About a year ago, NIBE decided to retire NIBE Uplink and move the F-series units across to the myUplink platform and they’ve been gradually making firmware updates available which, when installed, point an F-series heat pump at myUplink instead of NIBE Uplink. They started with the more common models such as the standalone SMO 20 controller (used with various F-series ASHP models) and have been working their way through their model range. The SMO 20 update was made available in late 2023 whereas the firmware update for my F1145 only became available in mid 2024.

I had been running Version 9478(R1) of the F1145 firmware, dated 2021-07-09 (the latest available until mid 2024) and I upgraded to Version 9699(R5), dated 2024-07-03. The update was applied without any issues and after logging into the myUplink platform using my NIBE Uplink login credentials, my heat pump appeared in the myUplink dashboard. My installer’s account, which was granted the ‘Manager’ role for my system. migrated too – maintaining their access.

Observations on NIBE Uplink Network Communications

Roughly every 30 seconds, the unit issued a DNS ‘A’ record query for control.nibeuplink.com which resolves to a CNAME record pointing at an azure.com address. It then proceeded to connect to that address using the HTTPS protocol and exchange about 11 packets of data before closing the HTTPS connection. Periodically there were NTPv4 queries to ntp.nibeuplink.com which maps to CNAME time.google.com (although I have been substituting the address of a local NTP server instead).

Observations on myUplink Network Communications

Looking at the network communications following the migration, there are many more server addresses in play; ones I spotted include:

  • iotstatic.myuplink.com
  • api.myuplink.com
  • internalapi.myuplink.com
  • auth-emmy.myuplink.com
  • ipv4.myuplink.com
  • ntp.myuplink.com

It looks like the main data flow is now on TCP port 8883, which implies MQTT-over-TLS, on a persistent TCP connection. By default there seem to be updates every minute and, interestingly, whenever the myUplink smartphone App is accessed there’s a lot more activity that gets triggered.

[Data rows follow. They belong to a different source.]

Computed values

Compound & Space group & System & Theory & Remark & Result \\
\hline
Ba$_{2}$CaIn$_{2}$As$_{4}$ & No. 12 & - & HSE06 with spin–orbit coupling & - & number density of carriers of each sign without doping at 600 K 4e+16 cm⁻³; number density of carriers of each sign without doping at 900 K 9.6e+17 cm⁻³ \\
Mg$_{3}$FeSi$_{2}$O$_{8}$ & No. 26 & 300 K & r2SCAN+U & - & median phonon MFP for thermal transport 30 nm; median phonon group velocity (heat-carrying modes) 4.3 km/s; median phonon lifetime (heat-carrying modes) 6.6 ps \\
HgGaSbTe & No. 160 & n-type conduction & r2SCAN with spin–orbit coupling & The undoped crystal's own electrons and holes change the coefficient by 10 μV/K or more up to 10¹⁸ per cm³ at 300 K, up to 10¹⁹ at 600 K and up to 10¹⁹ at 900 K, and the second set's often at heavier doping and lower temperature too. Those values hang on the gap, and on giving electrons and holes the same relaxation time. r2SCAN can close a real gap. HSE06 gives these bands a gap of 0.01 eV & Seebeck coefficient (1e+18 cm⁻³ doping, 600 K) -86 μV K⁻¹; Seebeck coefficient (1e+19 cm⁻³ doping, 600 K) -133 μV K⁻¹; Seebeck coefficient (1e+20 cm⁻³ doping, 600 K) -107 μV K⁻¹ \\
B$_{6}$P & No. 166 & - & r2SCAN & - & electron polaron coupling constant α 0.046; electron polaron binding energy E$_{p}$ 2.9 meV; polaron-renormalized electron effective mass 0.37 m_e; average ħω_LO 62 meV \\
crystal & symmetry & method & remark & formation energy referenced to the Pm phases of SnGe$_{3}$STe$_{3}$ and SnGe$_{3}$SSe$_{3}$ [meV per atom] \\
\hline
SnGe3STeSe2 & Pm & GGA-PBEsol & doubtful: the cell and its end members may not have kept one structure & -6.201 \\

First-principles data

cubic K2SnBr6 (Fm-3m); r2SCAN; shear modulus of elasticity: 7 GPa; elastic modulus: 18 GPa
lithium hexafluoroniobate (#148); r2SCAN; shear modulus of elasticity: 18.6 GPa; elastic modulus: 37 GPa
Ga4Ni5 (#148), spin polarisation off; r2SCAN; shear modulus of elasticity: 35 GPa; elastic modulus: 100 GPa
V3ReB4 (Pmm2); PBE; shear modulus of elasticity: 218 GPa; elastic modulus: 525 GPa
GdYTi3N5 (R3m); r2SCAN; shear modulus of elasticity: 154 GPa; elastic modulus: 378 GPa
BaBiCs (#194); r²SCAN+rVV10; shear modulus of elasticity: 15.5 GPa; elastic modulus: 37.7 GPa
A15 Mo3Sn (Pm-3n); r2SCAN; shear modulus of elasticity: 111 GPa; elastic modulus: 286 GPa
hexagonal Laves phase Be2W; PBE; shear modulus of elasticity: 171.4 GPa; elastic modulus: 408 GPa
TiMo2Sn (P42/mmc); r2SCAN; shear modulus of elasticity: 87 GPa; elastic modulus: 226 GPa
LuNNbS (#186); PBE; shear modulus of elasticity: 99 GPa; elastic modulus: 246 GPa
AsLuRh (#189); r2SCAN; shear modulus of elasticity: 57 GPa; elastic modulus: 152 GPa
Ac2Al2BrO7V (#100); r²SCAN+U; shear modulus of elasticity: 38 GPa; elastic modulus: 103 GPa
MgAlSbTe (No. 160); HSE06; calculated bandgap energy 2.15 eV
In7AlAs8 (F-43m); r2SCAN+rVV10; E_form -0.38 eV atom⁻¹
zirconium vanadium germanide (ZrVGe) (No. 139); r²SCAN; atomic volume 17.1 Å3/atom
MoO₃-II; G0W0 with the Bethe-Salpeter equation (from r2SCAN); G0W0-BSE energy of the first direct exciton 3.47 eV; Eb (lowest singlet exciton, G0W0 QP levels) 0.87 eV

ntp.myuplink.com is mapped to a CNAME of se.pool.ntp.org – i.e. one of the servers in the public NTP pool for Sweden.

Implications for Heat Pump Monitoring

I had been calling the NIBE Uplink API every 2 minutes from an automated script, to retrieve operational parameter values such as temperatures and circulation pump speeds, and storing those in a local database for display using the Grafana graphing dashboard. Some of these parameters were also being uploaded (via a separate automated script) to emoncms.org for display on the heatpumpmonitor.org dashboard.

While there is also a good API for myUplink, it’s structured differently – actually a bit ‘better’ in that fewer API calls are required to retrieve more parameter data. I now need to update the scripts so as to reinstate the data download to my local database. Since the API is looking more efficient I’m minded to increase the frequency to every minute.